*Your assignment*
According to the blog post on accountability, who wrote the post from The Curvature whose opening lines it reproduces?
----- Text under study -----
[image of book cover is from here]
The reason feminists are hated by men is because feminists tell the truth about them. The reason anarchists are hated by corporate thugs is because anarchists tell the truth about them. The reason whistle-blowers are sometimes killed, or paid to be silent before whistle reaches lips, is because whistle-blowers tell the truth.
Here are a couple of very simple premises, which I hope you will consider deeply: sexist and racist violence would end if there weren't so many laws protecting the white male supremacist perpetrators. And oppressive status quo society is set up so that when people with less status, privilege, entitlements, and institutionalised power speak out accurately against the abuses of those with more power and privileges, it will be assumed that the ones with less power are lying. Of course. Children lie after all. (And adults do not?) Women are vengeful after all. (And men are not?) People of color are not to be trusted. (And white folks are?) Muslims of color can be sooooo fundamentalist! (And white Christians cannot? TERRORISTICALLY and historically so? HORRIFICALLY and systematically so?)
Cue the anti-radical libertarians, the civil liberties fundamentalists, the defenders of some bullshit notion called "free speech" and the perpetrators the ACLU defends, as well as the ACLUnatics, to get all antsy and upset. Palms may, in fact, be sweating. This is the moment for the arrogant and egotistical, the privileged and the entitled perps of the world to wonder: Where is this guy going with this post, anyway?! He's not going to mention anything I'VE done, is he??
But even if you're upset and feeling defensive, please read on and reserve judgment until you're done reading this post.
The next very few lines only are the beginning of a blog post from The Curvature, by Cara. For the rest of her post, please visit *here*. The rest is me blathering on about a little something called governmental, social, and interpersonal "accountability" or lack thereof.
England and Wales Move to Grant Anonymity to Rape Defendants
Yes, under this plan, the name of the alleged victim would not be the only one withheld from public knowledge for reasons of safety and privacy.
----- Source data -----
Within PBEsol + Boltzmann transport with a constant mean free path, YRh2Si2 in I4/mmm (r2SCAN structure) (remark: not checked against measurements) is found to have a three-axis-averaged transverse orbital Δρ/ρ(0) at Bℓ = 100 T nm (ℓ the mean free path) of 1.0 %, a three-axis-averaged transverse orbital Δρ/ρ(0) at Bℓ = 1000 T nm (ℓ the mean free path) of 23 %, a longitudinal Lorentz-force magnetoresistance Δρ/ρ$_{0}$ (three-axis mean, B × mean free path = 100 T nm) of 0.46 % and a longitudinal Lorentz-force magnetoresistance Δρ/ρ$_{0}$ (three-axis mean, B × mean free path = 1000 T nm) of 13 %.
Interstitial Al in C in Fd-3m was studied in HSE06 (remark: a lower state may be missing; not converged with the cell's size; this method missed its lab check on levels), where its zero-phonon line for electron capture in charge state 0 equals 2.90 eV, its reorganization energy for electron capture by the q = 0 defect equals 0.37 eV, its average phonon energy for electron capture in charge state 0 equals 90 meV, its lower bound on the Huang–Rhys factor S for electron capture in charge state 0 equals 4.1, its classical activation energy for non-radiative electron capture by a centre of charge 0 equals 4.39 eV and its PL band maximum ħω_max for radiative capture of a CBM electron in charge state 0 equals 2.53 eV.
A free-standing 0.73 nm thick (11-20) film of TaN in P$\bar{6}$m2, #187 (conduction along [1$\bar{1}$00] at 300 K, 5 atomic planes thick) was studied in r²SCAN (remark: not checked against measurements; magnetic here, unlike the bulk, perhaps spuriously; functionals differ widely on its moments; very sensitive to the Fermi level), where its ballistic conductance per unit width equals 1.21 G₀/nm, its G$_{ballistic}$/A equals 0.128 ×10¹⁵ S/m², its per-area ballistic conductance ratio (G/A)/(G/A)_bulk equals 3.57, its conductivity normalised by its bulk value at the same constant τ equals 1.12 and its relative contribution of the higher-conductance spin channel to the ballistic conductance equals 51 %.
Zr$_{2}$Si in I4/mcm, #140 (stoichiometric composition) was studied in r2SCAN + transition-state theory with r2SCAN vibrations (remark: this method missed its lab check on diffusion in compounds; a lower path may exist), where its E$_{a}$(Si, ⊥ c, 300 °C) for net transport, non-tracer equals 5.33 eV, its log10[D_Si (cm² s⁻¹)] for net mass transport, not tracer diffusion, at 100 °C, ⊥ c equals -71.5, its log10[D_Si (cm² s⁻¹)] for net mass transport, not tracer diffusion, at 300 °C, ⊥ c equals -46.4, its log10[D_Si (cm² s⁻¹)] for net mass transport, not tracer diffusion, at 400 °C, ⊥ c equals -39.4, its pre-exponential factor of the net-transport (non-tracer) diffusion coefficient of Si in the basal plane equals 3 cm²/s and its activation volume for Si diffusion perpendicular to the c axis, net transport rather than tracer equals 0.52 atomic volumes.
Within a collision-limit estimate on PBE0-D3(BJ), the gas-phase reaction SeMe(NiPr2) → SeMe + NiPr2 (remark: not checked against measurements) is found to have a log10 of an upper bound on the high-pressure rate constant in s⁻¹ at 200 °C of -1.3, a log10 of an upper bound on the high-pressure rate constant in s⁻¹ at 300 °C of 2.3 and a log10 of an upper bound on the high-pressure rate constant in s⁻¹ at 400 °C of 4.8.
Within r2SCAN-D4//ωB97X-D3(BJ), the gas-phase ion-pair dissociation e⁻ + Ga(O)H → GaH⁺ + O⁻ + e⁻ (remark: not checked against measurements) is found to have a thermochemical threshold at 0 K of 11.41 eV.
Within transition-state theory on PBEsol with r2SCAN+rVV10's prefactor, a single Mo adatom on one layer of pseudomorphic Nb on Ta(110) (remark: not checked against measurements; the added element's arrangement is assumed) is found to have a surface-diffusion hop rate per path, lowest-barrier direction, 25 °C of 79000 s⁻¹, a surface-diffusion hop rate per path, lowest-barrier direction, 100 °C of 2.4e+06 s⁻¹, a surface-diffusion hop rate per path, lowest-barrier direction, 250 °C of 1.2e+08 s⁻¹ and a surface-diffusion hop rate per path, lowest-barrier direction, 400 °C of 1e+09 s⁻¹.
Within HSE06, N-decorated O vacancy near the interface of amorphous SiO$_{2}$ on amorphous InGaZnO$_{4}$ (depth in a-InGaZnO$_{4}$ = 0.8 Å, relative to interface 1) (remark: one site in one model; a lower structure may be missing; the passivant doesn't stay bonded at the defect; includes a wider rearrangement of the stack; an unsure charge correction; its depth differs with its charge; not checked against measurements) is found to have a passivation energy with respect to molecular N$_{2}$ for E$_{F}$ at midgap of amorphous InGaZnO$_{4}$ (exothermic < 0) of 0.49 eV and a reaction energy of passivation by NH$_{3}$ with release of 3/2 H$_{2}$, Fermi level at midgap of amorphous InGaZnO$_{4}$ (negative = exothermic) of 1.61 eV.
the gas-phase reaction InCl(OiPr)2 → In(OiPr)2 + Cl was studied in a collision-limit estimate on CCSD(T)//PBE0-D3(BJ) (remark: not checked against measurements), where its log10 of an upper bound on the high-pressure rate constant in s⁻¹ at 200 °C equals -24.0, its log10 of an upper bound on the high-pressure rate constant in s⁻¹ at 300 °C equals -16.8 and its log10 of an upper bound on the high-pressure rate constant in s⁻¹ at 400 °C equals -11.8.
-----
----- Source data -----
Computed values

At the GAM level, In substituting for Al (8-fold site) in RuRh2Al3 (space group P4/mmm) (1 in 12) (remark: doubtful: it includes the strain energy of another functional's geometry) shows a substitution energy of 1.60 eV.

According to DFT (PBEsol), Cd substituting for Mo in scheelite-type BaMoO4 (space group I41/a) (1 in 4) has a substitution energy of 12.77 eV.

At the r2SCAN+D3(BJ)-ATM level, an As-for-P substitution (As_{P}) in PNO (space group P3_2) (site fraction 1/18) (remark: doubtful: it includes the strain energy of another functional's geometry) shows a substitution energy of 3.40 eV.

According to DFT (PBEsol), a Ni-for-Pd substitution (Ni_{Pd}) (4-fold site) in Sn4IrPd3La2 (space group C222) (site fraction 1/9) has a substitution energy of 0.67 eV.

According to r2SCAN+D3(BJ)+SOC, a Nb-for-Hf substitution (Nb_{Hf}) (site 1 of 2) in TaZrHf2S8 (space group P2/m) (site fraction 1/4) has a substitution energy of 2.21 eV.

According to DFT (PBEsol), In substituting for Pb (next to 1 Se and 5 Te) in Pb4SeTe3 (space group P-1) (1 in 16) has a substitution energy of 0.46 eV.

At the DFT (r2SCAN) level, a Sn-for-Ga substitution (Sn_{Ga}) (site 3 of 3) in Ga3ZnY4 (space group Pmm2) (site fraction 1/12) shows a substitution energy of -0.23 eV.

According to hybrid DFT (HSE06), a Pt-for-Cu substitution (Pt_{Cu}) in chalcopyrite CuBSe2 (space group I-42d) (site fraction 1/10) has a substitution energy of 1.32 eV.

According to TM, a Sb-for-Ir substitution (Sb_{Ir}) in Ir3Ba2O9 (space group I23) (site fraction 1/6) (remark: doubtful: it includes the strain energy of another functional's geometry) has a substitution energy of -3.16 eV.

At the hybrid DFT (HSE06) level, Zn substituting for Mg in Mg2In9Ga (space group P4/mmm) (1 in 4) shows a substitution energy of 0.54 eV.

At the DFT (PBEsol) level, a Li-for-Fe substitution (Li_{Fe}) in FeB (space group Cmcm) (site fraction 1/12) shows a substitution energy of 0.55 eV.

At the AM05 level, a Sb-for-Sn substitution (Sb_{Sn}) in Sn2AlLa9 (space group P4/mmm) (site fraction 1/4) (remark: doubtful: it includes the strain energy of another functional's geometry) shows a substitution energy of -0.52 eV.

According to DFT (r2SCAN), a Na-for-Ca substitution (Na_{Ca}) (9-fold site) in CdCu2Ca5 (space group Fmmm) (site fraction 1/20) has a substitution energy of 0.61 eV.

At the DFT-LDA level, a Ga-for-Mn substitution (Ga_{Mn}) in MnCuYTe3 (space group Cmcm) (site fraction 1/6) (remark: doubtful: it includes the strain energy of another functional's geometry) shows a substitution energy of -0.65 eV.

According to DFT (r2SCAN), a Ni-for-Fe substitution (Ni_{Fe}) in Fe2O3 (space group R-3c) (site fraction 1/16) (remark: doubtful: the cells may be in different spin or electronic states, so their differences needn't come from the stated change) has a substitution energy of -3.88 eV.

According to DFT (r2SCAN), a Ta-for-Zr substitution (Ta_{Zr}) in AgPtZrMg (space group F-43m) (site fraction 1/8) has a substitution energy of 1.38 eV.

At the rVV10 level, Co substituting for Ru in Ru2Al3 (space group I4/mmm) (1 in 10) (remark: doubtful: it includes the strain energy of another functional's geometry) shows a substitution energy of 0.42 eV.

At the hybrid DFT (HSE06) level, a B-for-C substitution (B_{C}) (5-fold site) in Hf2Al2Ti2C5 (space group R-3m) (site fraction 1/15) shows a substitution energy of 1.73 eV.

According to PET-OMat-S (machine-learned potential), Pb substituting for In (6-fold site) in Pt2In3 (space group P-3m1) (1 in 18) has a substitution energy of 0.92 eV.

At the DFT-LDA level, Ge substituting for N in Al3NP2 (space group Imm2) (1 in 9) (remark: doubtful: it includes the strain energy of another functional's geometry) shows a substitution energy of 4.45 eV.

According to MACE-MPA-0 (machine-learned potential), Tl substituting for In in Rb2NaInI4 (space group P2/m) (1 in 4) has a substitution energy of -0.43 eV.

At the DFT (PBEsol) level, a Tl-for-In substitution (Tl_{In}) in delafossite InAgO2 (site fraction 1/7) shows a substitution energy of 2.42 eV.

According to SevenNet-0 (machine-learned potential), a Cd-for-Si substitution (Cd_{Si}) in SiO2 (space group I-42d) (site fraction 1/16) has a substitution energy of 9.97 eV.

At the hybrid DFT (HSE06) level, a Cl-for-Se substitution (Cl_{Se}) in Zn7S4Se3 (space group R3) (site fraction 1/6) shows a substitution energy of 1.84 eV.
-----
*Output for this exercise*
Cara